▶ [Exercise]: Exactly the lines from the start of the data through the line containing "At the revPBE" should be output, with both ends kept and nothing added.
Exercise material section start
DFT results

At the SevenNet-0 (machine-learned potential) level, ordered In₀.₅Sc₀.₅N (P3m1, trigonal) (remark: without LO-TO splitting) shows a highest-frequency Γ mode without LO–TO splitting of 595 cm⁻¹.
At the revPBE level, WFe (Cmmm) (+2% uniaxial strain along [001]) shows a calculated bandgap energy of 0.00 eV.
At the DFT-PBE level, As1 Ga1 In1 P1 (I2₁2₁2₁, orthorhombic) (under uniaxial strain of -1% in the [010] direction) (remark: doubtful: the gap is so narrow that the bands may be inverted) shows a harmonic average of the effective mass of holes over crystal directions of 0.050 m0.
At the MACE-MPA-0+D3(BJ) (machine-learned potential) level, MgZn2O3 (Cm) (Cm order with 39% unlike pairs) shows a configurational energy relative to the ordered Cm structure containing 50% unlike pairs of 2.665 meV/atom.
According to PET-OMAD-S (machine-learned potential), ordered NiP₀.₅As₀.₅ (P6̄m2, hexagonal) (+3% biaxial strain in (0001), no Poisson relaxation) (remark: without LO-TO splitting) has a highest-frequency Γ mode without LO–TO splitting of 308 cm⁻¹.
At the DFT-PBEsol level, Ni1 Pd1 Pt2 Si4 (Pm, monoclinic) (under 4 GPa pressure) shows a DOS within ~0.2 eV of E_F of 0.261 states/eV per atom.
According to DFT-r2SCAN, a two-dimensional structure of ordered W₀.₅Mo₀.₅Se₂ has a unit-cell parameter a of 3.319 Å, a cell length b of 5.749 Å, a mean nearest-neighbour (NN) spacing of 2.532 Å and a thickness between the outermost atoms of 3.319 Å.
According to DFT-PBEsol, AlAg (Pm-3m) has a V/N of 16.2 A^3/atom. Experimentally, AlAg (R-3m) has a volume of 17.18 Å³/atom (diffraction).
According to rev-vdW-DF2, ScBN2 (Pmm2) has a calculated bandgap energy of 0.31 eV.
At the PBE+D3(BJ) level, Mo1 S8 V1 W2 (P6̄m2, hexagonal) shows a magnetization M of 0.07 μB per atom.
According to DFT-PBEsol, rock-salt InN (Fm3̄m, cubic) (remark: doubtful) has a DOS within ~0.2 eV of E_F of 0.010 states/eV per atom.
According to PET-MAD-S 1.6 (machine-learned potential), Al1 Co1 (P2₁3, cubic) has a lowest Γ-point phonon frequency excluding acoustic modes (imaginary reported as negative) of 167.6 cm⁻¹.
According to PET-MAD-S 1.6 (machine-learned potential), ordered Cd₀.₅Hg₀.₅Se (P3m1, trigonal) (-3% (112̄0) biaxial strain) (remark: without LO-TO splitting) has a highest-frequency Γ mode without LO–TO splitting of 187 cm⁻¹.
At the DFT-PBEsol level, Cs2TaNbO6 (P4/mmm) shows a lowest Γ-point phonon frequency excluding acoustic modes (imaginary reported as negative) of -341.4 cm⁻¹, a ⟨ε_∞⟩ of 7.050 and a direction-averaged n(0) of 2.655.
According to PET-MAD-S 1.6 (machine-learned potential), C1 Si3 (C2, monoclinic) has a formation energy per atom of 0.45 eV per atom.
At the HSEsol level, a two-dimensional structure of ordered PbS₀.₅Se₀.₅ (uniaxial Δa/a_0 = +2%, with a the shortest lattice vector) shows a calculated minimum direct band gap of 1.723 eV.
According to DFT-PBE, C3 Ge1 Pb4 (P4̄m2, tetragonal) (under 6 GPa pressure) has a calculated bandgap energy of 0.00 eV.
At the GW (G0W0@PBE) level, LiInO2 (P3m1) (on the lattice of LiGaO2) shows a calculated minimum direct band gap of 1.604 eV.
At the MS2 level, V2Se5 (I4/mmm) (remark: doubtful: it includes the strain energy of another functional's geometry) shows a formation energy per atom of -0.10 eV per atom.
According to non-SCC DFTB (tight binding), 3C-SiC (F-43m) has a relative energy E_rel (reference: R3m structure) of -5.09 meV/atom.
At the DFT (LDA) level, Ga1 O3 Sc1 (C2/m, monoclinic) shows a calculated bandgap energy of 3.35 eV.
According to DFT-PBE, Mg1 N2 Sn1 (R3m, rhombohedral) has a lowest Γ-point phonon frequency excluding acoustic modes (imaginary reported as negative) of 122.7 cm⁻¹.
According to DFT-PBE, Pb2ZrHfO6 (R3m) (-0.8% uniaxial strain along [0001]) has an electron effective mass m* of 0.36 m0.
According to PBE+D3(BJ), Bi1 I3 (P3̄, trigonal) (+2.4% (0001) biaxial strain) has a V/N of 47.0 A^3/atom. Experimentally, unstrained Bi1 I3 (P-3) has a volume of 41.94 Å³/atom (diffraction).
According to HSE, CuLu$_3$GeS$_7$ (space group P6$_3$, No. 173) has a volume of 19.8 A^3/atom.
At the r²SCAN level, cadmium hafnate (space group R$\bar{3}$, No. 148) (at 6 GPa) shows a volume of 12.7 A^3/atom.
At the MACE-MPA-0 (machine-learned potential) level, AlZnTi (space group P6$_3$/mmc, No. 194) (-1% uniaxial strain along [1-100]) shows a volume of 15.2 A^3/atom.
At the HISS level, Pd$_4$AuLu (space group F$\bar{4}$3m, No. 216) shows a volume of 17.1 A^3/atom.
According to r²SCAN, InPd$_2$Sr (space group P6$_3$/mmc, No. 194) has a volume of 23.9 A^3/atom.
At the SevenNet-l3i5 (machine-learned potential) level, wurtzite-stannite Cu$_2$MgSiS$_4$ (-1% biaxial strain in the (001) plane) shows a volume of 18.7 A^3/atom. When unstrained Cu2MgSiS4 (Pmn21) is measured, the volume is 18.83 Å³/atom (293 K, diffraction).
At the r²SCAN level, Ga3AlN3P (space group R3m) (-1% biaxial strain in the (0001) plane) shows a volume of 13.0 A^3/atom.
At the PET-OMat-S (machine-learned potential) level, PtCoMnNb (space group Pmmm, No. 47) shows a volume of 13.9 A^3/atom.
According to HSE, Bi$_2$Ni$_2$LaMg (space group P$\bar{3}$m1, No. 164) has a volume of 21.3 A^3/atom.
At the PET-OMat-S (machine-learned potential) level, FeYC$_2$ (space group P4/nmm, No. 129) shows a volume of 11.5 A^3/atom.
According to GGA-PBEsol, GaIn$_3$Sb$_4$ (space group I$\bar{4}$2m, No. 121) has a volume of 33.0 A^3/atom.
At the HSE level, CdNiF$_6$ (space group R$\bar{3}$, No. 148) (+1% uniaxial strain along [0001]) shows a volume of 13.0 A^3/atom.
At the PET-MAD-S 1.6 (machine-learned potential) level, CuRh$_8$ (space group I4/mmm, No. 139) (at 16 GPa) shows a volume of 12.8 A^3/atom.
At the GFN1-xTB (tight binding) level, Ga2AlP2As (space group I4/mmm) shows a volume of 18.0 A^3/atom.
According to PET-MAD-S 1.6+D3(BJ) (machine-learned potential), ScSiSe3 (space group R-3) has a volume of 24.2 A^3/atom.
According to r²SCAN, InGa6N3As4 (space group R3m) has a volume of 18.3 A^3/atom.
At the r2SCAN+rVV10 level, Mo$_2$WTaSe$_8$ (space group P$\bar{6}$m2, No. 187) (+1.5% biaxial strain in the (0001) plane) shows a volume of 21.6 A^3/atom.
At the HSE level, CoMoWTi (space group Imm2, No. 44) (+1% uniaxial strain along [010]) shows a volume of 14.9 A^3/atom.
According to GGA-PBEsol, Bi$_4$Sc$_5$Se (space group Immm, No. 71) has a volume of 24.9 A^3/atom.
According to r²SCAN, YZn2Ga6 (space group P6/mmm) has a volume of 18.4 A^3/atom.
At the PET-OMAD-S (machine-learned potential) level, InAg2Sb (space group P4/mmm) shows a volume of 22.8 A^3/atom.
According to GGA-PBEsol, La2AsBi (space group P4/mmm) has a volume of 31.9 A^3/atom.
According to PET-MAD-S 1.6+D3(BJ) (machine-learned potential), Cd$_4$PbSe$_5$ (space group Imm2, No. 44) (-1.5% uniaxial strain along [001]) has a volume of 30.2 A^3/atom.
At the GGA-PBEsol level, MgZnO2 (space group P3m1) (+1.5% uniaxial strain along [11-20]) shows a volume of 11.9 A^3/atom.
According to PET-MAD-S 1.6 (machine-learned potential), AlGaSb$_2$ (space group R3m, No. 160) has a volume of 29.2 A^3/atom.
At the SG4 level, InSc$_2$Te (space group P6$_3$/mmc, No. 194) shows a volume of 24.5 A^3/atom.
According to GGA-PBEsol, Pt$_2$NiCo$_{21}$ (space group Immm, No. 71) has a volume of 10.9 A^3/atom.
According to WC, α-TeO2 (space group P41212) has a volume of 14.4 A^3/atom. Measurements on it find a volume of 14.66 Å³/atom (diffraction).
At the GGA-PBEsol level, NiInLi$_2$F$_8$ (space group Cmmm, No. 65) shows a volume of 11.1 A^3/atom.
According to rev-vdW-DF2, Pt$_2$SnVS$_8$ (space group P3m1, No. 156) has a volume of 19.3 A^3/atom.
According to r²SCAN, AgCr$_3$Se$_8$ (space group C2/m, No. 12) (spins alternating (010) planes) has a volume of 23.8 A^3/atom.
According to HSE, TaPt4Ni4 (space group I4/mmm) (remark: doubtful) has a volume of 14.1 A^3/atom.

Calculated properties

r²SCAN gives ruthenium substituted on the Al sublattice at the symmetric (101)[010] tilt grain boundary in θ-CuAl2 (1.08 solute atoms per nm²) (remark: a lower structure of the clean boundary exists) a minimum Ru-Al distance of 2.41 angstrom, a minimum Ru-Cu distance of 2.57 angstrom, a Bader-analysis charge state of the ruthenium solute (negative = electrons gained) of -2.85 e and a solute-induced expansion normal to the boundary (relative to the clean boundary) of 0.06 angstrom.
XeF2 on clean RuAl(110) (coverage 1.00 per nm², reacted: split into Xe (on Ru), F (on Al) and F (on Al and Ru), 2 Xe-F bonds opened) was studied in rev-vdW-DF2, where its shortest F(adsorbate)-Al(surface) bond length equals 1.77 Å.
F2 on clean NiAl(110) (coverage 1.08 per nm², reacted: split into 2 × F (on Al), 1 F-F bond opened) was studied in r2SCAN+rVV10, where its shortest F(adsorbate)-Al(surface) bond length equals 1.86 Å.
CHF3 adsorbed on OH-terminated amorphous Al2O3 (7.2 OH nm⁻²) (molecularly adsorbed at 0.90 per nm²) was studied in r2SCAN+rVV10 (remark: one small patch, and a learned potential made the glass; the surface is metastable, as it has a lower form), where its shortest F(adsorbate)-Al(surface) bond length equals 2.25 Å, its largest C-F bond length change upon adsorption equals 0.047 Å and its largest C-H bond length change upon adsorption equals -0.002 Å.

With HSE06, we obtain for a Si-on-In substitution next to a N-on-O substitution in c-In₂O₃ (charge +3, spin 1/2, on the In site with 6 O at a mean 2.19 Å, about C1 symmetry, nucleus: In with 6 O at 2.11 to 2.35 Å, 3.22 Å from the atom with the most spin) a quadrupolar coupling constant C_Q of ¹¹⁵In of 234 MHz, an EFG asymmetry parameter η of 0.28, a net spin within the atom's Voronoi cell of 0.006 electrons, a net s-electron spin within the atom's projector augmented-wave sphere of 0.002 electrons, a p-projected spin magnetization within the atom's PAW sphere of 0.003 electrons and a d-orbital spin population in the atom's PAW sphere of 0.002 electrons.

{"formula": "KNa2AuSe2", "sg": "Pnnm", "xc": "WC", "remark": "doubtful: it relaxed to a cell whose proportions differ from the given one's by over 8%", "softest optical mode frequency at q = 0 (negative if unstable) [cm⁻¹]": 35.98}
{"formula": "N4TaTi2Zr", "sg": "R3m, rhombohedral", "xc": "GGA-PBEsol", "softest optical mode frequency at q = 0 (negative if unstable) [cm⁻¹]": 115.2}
Exercise material section end
▶ [The completed task]:
DFT results

At the SevenNet-0 (machine-learned potential) level, ordered In₀.₅Sc₀.₅N (P3m1, trigonal) (remark: without LO-TO splitting) shows a highest-frequency Γ mode without LO–TO splitting of 595 cm⁻¹.
At the revPBE level, WFe (Cmmm) (+2% uniaxial strain along [001]) shows a calculated bandgap energy of 0.00 eV.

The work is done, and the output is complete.